If the other Parties are unable to agree on a successor escrow agent or fail to appoint a successor escrow agent before the expiration of thirty days following the date of the notice of the Escrow Agent’s resignation or removal, the Escrow Agent may petition any court of competent jurisdiction for the appointment of a successor escrow agent or other appropriate relief.

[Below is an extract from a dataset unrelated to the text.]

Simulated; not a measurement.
{"formula": "SrAu3Sc4O12", "space_group": "Im-3", "property": "Bader charges", "method": {"name": "r²SCAN, with Bader's analysis of the density", "program": "our DFT code", "known_error": "In our tests on over 100 crystals, our DFT code's and VASP's mean charges of an element differed by 0.01 e in the median, and by about 0.3 e at most, in perchlorates, where our DFT code's match a calculation with all the electrons."}, "notes": ["A Bader charge is not an oxidation state: in a salt it's usually smaller, and in an alloy it also counts how the atoms share the space.", "Our own script averages the atoms' charges, and gives any maximum of the density on a bond between two like atoms of a non-metal or metalloid to those atoms.", "Electrons between the atoms, as in an electride, count as an atom's unless the density has a maximum there.", "The values leave out spin–orbit coupling.", "The remaining notes are on the crystal's structure and ground state.", "Without a U, r²SCAN can turn an insulating oxide or halide with moments into a metal.", "r²SCAN can give a metal moments that are too large, or that the real one lacks, and can choose the wrong order."], "caution": "The crystal's structure or ground state is in some doubt; see the notes after the results.", "values": {"mean_charges_e": {"Sr": 1.61, "Au": 1.24, "Sc": 2.13, "O": -1.15}, "mean_basin_volumes_Å3": {"Sr": 15.4, "Au": 15.9, "Sc": 8.3, "O": 12.2}}, "structure": {"cell": {"a": 7.852}, "sites": [["Sr", "2a", 0, 0, 0], ["Au", "6b", 0, 0.5, 0.5], ["Sc", "8c", 0.25, 0.25, 0.25], ["O", "24g", 0, 0.1691, 0.3085]], "relaxed_in": "r²SCAN", "starting_structure": "a calculated one from the Alexandria database"}, "ground_state": {"method": "r²SCAN", "program": "our DFT code", "energy_above_hull_meV_per_atom": 63, "magnetic_order": "ferromagnetic", "kind_of_order_is_decided_in_this_method": false}, "notes_on_the_results": {"notes": ["The remaining notes are on the crystal's structure and ground state.", "The magnetic order is undecided, since a rougher run with opposed spins, which are slight within the atomic spheres, ended near or below parallel spins and wasn't followed up.", "The ground state's Fermi level lies about 0.2 eV below a gap of about 2.1 eV, with 1 hole between them for every 20 atoms. A functional without exact exchange, or a high symmetry, can spread out a carrier that the real crystal traps."]}, "run_times": {"this_property": ["Our DFT code, r²SCAN single point with Bader charges (20 atoms, 8×8×8 k-mesh, spin-polarised): 21 s on 16 vCPUs (AMD EPYC)."]}}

Any resulting appointment shall be binding on all of the Parties.
 
On acknowledgment by any successor escrow agent of the receipt of the then remaining balance of the Subscription Proceeds (and any interest earned while held by the Escrow Agent in the escrow account), the Escrow Agent shall be fully released and relieved of all duties, responsibilities, and obligations under this Agreement.
 
10. TERMINATION.
 
This Agreement shall terminate and the Escrow Agent shall have no further obligation with respect to this Agreement after the distribution of all Subscription Proceeds (and any interest earned while held by the Escrow Agent in the escrow account) as contemplated by this Agreement or on the written consent of all the Parties.
 
11. NOTICE.
 
Any notices or instructions, or both, shall be in writing and mailed by certified mail, by a nationally recognized overnight courier return receipt requested, or by fax (originals to be followed in the mail or by overnight courier).
 
If to the Escrow Agent:
 
Sloan Securities Corp.
James Ackerman, President
Two Executive Drive
Fort Lee, NJ 07024

If to Sun:

Sun Opportunity I, Inc.
Martin Chopp, CEO
1129 East 22 St.
Brooklyn, NY 11210

Any Party may designate any other address to which notices and instructions shall be sent by notice duly given in accordance with this Agreement.

 
 

 

12. MISCELLANEOUS.
 
(a)
This Agreement shall be governed by and construed in accordance with the internal laws of New Jersey without reference to conflicts of laws.
 
(b)
This Agreement shall be binding on and shall inure to the benefit of the undersigned and their respective successors and assigns.
 
(c)
This Agreement may be executed in multiple copies, each executed copy to serve as an original.
 
13. NO RECOMMENDATION
 
The Parties acknowledge the Escrow Agent is not making any recommendations with respect to the securities offered.
 
IN WITNESS WHEREOF, the Parties have executed this Agreement to be effective as of the day and year first above written.
 
SLOAN SECURITIES CORP.,
As Escrow Agent
 
By: _____________________
Name: ___________________
Title: ____________________


SUN OPPORTUNITY I INC.

By: _____________________
Name: ___________________
Title: ____________________

 
 

 
 
APPENDIX TO ESCROW AGREEMENT
COMPENSATION FOR SERVICES OF ESCROW AGENT
 
To be completed by Sloan Securities Corp.
 

 

 
 
EXTRAORDINARY SERVICES:
 
For any services other than those covered by the aforementioned, a special per hour charge will be made commensurate with the character of the service, time required and responsibility involved. Such services include but are not limited to excessive administrative time, attendance at closings, specialized reports, and record keeping, unusual certifications, etc.